The EDX antenna pattern file format contains antenna pattern gain information for the horizontal (Azimuth) plane and one or more vertical (Elevation) planes.  The relative gain at a particular azimuth and elevation is then essentially the relative dB gain in each of the two planes added together. To read more about the specific EDX antenna pattern file format please review this article: https://edxwireless.atlassian.net/wiki/spaces/EWKB/pages/590053379

To understand how this is done we will start with a simple example of an antenna pattern file that contains information only for the Azimuth plane and the elevation plane at the 0 azimuth..  The antenna gains are entered in the pattern file either in relative field (>0.0) or dB.  Regardless of the units, the EDX program converts these values into dB and then normalizes them with respect to 0dB. Normalizing is the process of finding the maximum dB gain value in the file for that plane, converting it to 0 and then adjusting all other gain values accordingly.  For example, the azimuth information in an antenna pattern file contains the following listed values (second column).  The normalized values are shown in the third column.

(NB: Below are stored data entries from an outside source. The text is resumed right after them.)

Computed values

* Sc4Hf2AlInC2 in I4/mmm: DFT-PBEsol longitudinal speed of sound in a polycrystal 6.181 km/s, transverse speed of sound in a polycrystal 3.833 km/s, elastic Debye temperature 482.2 K
* ZrTiW in Imma, no. 74: DFT-PBEsol longitudinal speed of sound in a polycrystal 4.623 km/s, transverse speed of sound in a polycrystal 1.968 km/s, elastic Debye temperature 252.4 K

Simulation summary

With r2SCAN, we obtain for the (101) surface of Ag2HgI4 (I-42m) (22.6 Å film) a surface energy of 0.11 J/m2.
Calculations on the (001) surface of CaSe2O5 (C2/c) (10.7 Å film) with HSE06 yield a surface energy of 0.20 J/m2.
Calculations on the (001) surface of Cu2InSn (Pmmn) (7.1 Å film) with HSE06 (remark: doubtful: it includes the strain energy of another functional's geometry) yield a surface energy of 0.82 J/m2.
With PBEsol, we obtain for the (11-20) surface of ScAl2 (P6/mmm) (6.7 Å film) a surface energy of 1.43 J/m2.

Azimuth   File_gain  Normalized_gain
0                 13.0              0
45               10.0             -3
90                 8.0             -5
135              4.0             -9
180             -6.0            -19
225              4.0             -9
270              8.0            -5
315            10.0            -3

An example of an elevation plane is here:
Elevation   File_gain  Normalized_gain
4                 5.0                -8
2               10.0               -3
0               13.0                 0
-2             10.0                -3
-4               5.0                -8

Once the data for azimuth plane and all of the elevation planes have been normalized we simply determine the dB gain at the azimuth of interest (interpolating between known azimuth values as necessary) and the dB gain at the elevation angle (also interpolated) and add the two gains together.  In the above example pattern file, the gain at an azimuth of 45 degrees and an elevation of 4 degrees below the horizon would be -3dB plus -8dB or a relative gain of -11dB.  The program then adds this value to the transmitter's "Maximum ERP" value to get the ERP at that bearing and elevation.

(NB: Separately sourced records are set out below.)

DFT results

[r²SCAN] rhombohedral BiMnO3 (R3m, No. 160): heat of formation = -1.70 eV/atom
[GGA-PBEsol] tetragonal FeGe2 (P4_2/mnm, No. 136): heat of formation = -0.11 eV/atom
[GGA-PBEsol] rhombohedral Cu5HF4 (R-3m, No. 166): heat of formation = -0.66 eV/atom
[LDA] monoclinic Pb3GeSe4 (Pm, No. 6), ordered P1 structure (remark: doubtful: it includes the strain energy of another functional's geometry): heat of formation = -0.25 eV/atom
[LDA] orthorhombic Ba2GeO4 (Ama2, No. 40) (remark: doubtful: it includes the strain energy of another functional's geometry): heat of formation = -2.78 eV/atom
[GGA-PBEsol] monoclinic Fe2Rh3Pt2 (C2/m, No. 12) (remark: not the ground state): heat of formation = -0.08 eV/atom
[TPSS] CaIrO3-type Al2O3 (remark: doubtful: it includes the strain energy of another functional's geometry): heat of formation = -2.88 eV/atom; vs expt.: Al2O3 (rhombohedral, R-3c): formation enthalpy -1675.7 kJ/mol (298 K)
[GGA-PBEsol] tetragonal Ba4SbAsBr2 (I-4m2, No. 119): heat of formation = -1.61 eV/atom
[MACE-MPA-0 (machine-learned potential)] cubic NbMn2Ga (Fm-3m, No. 225): heat of formation = -0.21 eV/atom
[PET-MAD-S 1.6 (machine-learned potential)] monoclinic Zn3Sn3S4Se2 (C2/m, No. 12): heat of formation = -0.52 eV/atom
[PET-MAD-S 1.6 (machine-learned potential)] monoclinic PtNb2Te6 (C2/m, No. 12) (remark: doubtful: it includes the strain energy of another functional's geometry): heat of formation = -0.50 eV/atom
[optPBE-vdW] B2 SnTe: heat of formation = -0.06 eV/atom; vs expt.: SnTe (Fm-3m): formation enthalpy -60.67 kJ/mol (298 K, mass spectrometry of the vapour)
[GGA-PBE] monoclinic Mo2MnNi2Al10 (Cm, No. 8): heat of formation = -0.22 eV/atom
[GGA-PBEsol] orthorhombic Ba3SiSe (Imma, No. 74): heat of formation = -0.88 eV/atom
[PET-MAD-S 1.6 (machine-learned potential)] hexagonal Hf6SnBi2 (P-62m, No. 189), P-62m-type order, 42% pairs of dissimilar atoms: heat of formation = -0.19 eV/atom
[SevenNet-0 (machine-learned potential)] monoclinic Li4Si2S5O (Cm, No. 8): heat of formation = -1.19 eV/atom
[RPA@PBEsol] tetragonal Ni3Ga (I4/mmm, No. 139) (remark: doubtful: it includes the strain energy of another functional's geometry): heat of formation = -0.28 eV/atom
[HSE] rhombohedral HgCoS2 (R-3m, No. 166) (remark: doubtful: it includes the strain energy of another functional's geometry): heat of formation = -0.25 eV/atom
[GGA-PBEsol] tetragonal La2SbO2 (I4/mmm, No. 139): heat of formation = -2.78 eV/atom
[r²SCAN] trigonal B3NP2 (P3m1, No. 156): heat of formation = -0.32 eV/atom
[SCAN] tetragonal V2N (P4_2/mnm, No. 136): heat of formation = -1.02 eV/atom; vs expt.: V2N (P-31m): formation enthalpy -264.5 kJ/mol (298 K)
[GGA-PBEsol] rock-salt HfN (Fm-3m, No. 225): heat of formation = -1.96 eV/atom; vs expt.: formation enthalpy -88.2 kcal/mol (B1, 298 K)
[r2SCAN+D3(BJ)] orthorhombic CIP (Pmmn, No. 59): heat of formation = 0.87 eV/atom
[HSE] monoclinic Cu2CdGeSe3Te (Cm, No. 8) (remark: doubtful: it includes the strain energy of another functional's geometry): heat of formation = -0.42 eV/atom
[HSE] orthorhombic MgCdHg2Te4 (Pmm2, No. 25): heat of formation = -0.54 eV/atom
[r²SCAN] monoclinic PbMgSSe (P2/m, No. 10): heat of formation = -0.95 eV/atom
[PET-MAD-S 1.6 (machine-learned potential)] tetragonal LaAg2Cd2 (I4/mmm, No. 139): heat of formation = -0.21 eV/atom
[GGA-PBEsol] cubic Cs2NaRhF6 (Fm-3m, No. 225): heat of formation = -2.43 eV/atom
[r2SCAN-L] tetragonal Pt5CuP (P4/mmm, No. 123) (remark: doubtful: it includes the strain energy of another functional's geometry): heat of formation = -0.22 eV/atom
[r²SCAN] SnPb2STe2 (C2/m): heat of formation = -0.44 eV/atom
[LDA] FeTe (P63/mmc) (remark: doubtful): heat of formation = -0.07 eV/atom
[MACE-MPA-0 (machine-learned potential)] rhombohedral LiAl2NbO6 (R3, No. 146): heat of formation = -2.82 eV/atom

If there is more than one Elevation plane (we call each of these planes a "slice" containing the +90 to -90 range of elevation angles at a particular azimuth) you will need to interpolate the elevation gains between two slices where the desired azimuth falls between the azimuth orientations of the two slices.  For example, a typical antenna pattern file has two "slices", one at 0 degrees azimuth and one at 180 degrees azimuth.  The vertical gain at an elevation at 90 degrees azimuth would be the average of the elevation gains found for that elevation angle in the two slices.